■ EXERCISE AIM ■
Tally the lines in the listing below that contain the string "along", and state only the total.

■ DATASET RECORDS ■

Crystal; Space group; System; Method; Remark; Mean electron effective mass [m_e]; measured
Pb₄Cd₂O₄BrCl₃; P1; under biaxial strain of -1.5% in the (010) plane; HSE; -; 0.45; -
Mg2Zn3SSe4; R3m; +3% biaxial strain in the (10-10) plane; r²SCAN; -; 0.17; -
Bi₂Sb₂STe₅; R3m; uniaxial strain ε = +1% along [112̄0]; r²SCAN+D3(BJ); -; 0.23; -
C₂H₁₂Ga₂N₂; P2₁/c; pressure: 2 GPa; r²SCAN+rVV10; -; 1.37; -
Hg2SiS4; I-42m; -; r²SCAN; -; 0.21; -
sulfur; C2/c; strained +4.5% in shear between [010] and [001]; TM; -; 0.54; -
RbKNaSb; P-6m2; -; TASK; -; 0.27; -
BaPb₄Se₅; Immm; -; r²SCAN; doubtful; 0.35; -
AlSn₂NbO₆; Amm2; -; r²SCAN; doubtful; 0.86; -
BaSr₂Ti₃O₉; P3̄m1; uniaxial strain ε = +2.4% along [112̄0]; r²SCAN; doubtful: the result may have an error that comes from the set-up or the analysis; 0.62; -
calcium zirconate; P4/mbm; -; DFT-LDA; -; 0.53; -
InGa₃Al₂N₆; R3; -; PBEsol+D3; -; 0.20; -
15R-silicon carbide; -; -; DFT-LDA; -; 0.35; electron mass 1 m_e (15R)
Ca₂MnSbO₆; C2/m; strained +2.4% in shear between [001] and [010]; r²SCAN; not the ground state; 1.22; -
C₁₆H₄Cl₄N₄; P1̄; pressure: 0.5 GPa; rVV10; -; 2.80; -
Ca₂BiInS₅; Cmc2₁; pressure: 6 GPa; GGA-PBEsol; -; 0.27; -
Mg₂Hg₂ZnTe₅; I4̄m2; under biaxial strain of +1% in the (001) plane; vdW-DF-C09; -; 0.07; -
Li2Al2SeS3; P1; P1 order with 58% unlike pairs; SG4; -; 0.30; -
PbSnS₂; Amm2; ε_biax = +1% in the (001) plane, all other strains zero; DFT-LDA; -; 0.20; -
Pb₂MgZnS₄; Pmm2; -; TASK; -; 0.35; -
Ba₄Ta₂O₉; P6₃/m; -; optPBE-vdW; doubtful; 1.06; -
Ga₇AlTe₃Se₅; P3m1; -; HSE06+D3(BJ); doubtful; 0.51; -
beta-lead(II) oxide; Pbcm; pressure: 1 GPa; DFT-LDA; -; 0.30; -
MgCd₂Hg₂Se₅; I4̄m2; -; MS-PBEl; -; 0.05; -
MgHg₂ZnTe₄; I4̄; -; vdW-DF-C09; -; 0.06; -
Gd₂CN₂O₂; P3̄m1; under biaxial strain of +0.75% in the (0001) plane; HSE; -; 0.72; -
C₆H₂₂Br₄N₂Sn; P1̄; pressure: 2 GPa; vdW-DF-cx; -; 1.18; -
Mg₃ZnIn₂P₂N₈; P1; -; AM05; -; 0.29; -
rock-salt NaF; Fm-3m; -; PBEsol+D3(BJ); -; 0.55; -
Na2H16SO12; P-1; +0.75% biaxial strain in the (001) plane; HSE06+D3; -; 0.52; -
ZrGeO4; Cm; -; LDA+U; -; 0.60; -
boron phosphide; P6₃/mmc; ε_biax = +1.5% in the (0001) plane, all other strains zero; GFN1-xTB (tight binding); doubtful; 0.28; unstrained BP (zincblende, F-43m): electron mass 0.67 m_e (300 K)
Crystal  Space group  System  Theory  E_strained − E_unstrained [meV atom⁻¹]  Uniaxial tensile stress (negative in compression) [GPa]
NiAs-type MoN  P63/mmc  +2% uniaxial strain along [1-100], other dimensions held  PET-OMAD-S (machine-learned potential)  5.953  9.625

First-principles data

clean Pt(111), reaction Ru(tmm)(CO)3 → Ru(tmm)(CO)2* + CO* (Ru(tmm)(CO)3 = tricarbonyl(trimethylenemethane)ruthenium) at a full inhibitor layer of ethanol (bound by EtOH → C2H5O* + ½ H2; 4.2 per nm²), less one molecule per cell,, 1.67 nm² cell
functional: r²SCAN+rVV10
q$_{Bader}$ of the reacting Ru atom at the transition state: 0.70 e
q$_{Bader}$ of the reacting C atom at the transition state: 0.78 e

pristine RuO$_2$(110) surface, reaction HfCl4 → HfCl3* + Cl* (dissociative adsorption), 1.18 nm² cell
functional: r²SCAN+rVV10
remark: r2SCAN+rVV10's magnetism here may be an artefact
Bader charge of reacting Ru (TS): 1.78 e
Bader charge of reacting Hf (TS): 2.47 e
Bader charge of reacting Cl (TS): -0.55 e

Computed values

According to DFT-HSE06, cubic K3SbS4 (potassium tetrathioantimonate) in I-43m, No. 217 has a calculated least direct gap of 3.44 eV, a calculated band gap with spin-orbit coupling of 3.36 eV and a calculated least direct gap with spin-orbit coupling of 3.44 eV. At the r2SCAN+rVV10 level, triclinic C16H24N2NiO10S2 in P-1, No. 2 shows a calculated least direct gap of 3.12 eV. At the DFT-HSE06 level, KPdHfF7 in Pnna shows a calculated least direct gap of 4.09 eV. At the DFT-HSE06 level, tetragonal Fr4O5Te in I4, No. 79 shows a calculated least direct gap of 3.11 eV, a calculated band gap with spin-orbit coupling of 3.10 eV and a calculated least direct gap with spin-orbit coupling of 3.10 eV. At the DFT-HSE06 level, CsCuHfS3 in Cmcm shows a calculated least direct gap of 1.67 eV, a calculated band gap with spin-orbit coupling of 1.67 eV and a calculated least direct gap with spin-orbit coupling of 1.67 eV. In experiments on it, the band gap is 1.7 eV (powder, diffuse reflectance). According to DFT-HSE06, monoclinic Ni5(Se2O5)2(HSeO3)2Cl4 in C2/c, No. 15 has a calculated least direct gap of 4.33 eV. At the DFT-HSE06 level, monoclinic PbTiSiO5 in C2/c, No. 15 shows a calculated least direct gap of 3.25 eV, a calculated band gap with spin-orbit coupling of 3.17 eV and a calculated least direct gap with spin-orbit coupling of 3.22 eV. At the DFT-HSE06 level, FrZn4P3 in P4/mmm shows a calculated least direct gap of 0.85 eV, a calculated band gap with spin-orbit coupling of 0.81 eV and a calculated least direct gap with spin-orbit coupling of 0.81 eV. At the DFT-HSE06 level, rhombohedral MgCdI4 in R-3m, No. 166 shows a calculated least direct gap of 3.62 eV, a calculated band gap with spin-orbit coupling of 2.98 eV and a calculated least direct gap with spin-orbit coupling of 3.38 eV. At the DFT-HSE06 level, triclinic Li2CaMoCl8 in P-1, No. 2 shows a calculated least direct gap of 1.74 eV. At the DFT-HSE06 level, triclinic C17H13F4NOS in P-1, No. 2 shows a calculated least direct gap of 3.89 eV and a calculated band gap with spin-orbit coupling of 3.83 eV. According to DFT-HSE06, rhombohedral Ag2ZnSnCl6 in R3, No. 146 has a calculated least direct gap of 4.02 eV, a calculated band gap with spin-orbit coupling of 3.68 eV and a calculated least direct gap with spin-orbit coupling of 3.98 eV. At the DFT-HSE06 level, orthorhombic Y2BiRuO8 in Cmmm, No. 65 shows a calculated least direct gap of 1.67 eV. At the DFT-HSE06 level, trigonal MgAl2O4 (magnesium aluminium oxide) in P3m1, No. 156 shows a calculated least direct gap of 6.68 eV and a calculated band gap with spin-orbit coupling of 6.67 eV. At the DFT-HSE06 level, monoclinic SiO2 (silicon(IV) oxide) in C2/m, No. 12 shows a calculated least direct gap of 7.65 eV and a calculated band gap with spin-orbit coupling of 7.65 eV. In the lab, SiO2 (P42/mnm) shows an optical gap of 8.75 eV (single crystal, 290 K, optical absorption threshold). In the lab, SiO2 (phase not stated) shows a band gap of 9.0 eV (300 K). At the DFT-r2SCAN level, tetragonal K2SiH5F in I4mm, No. 107 shows a calculated least direct gap of 3.69 eV.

■ RESULT FOR THIS EXERCISE ■
3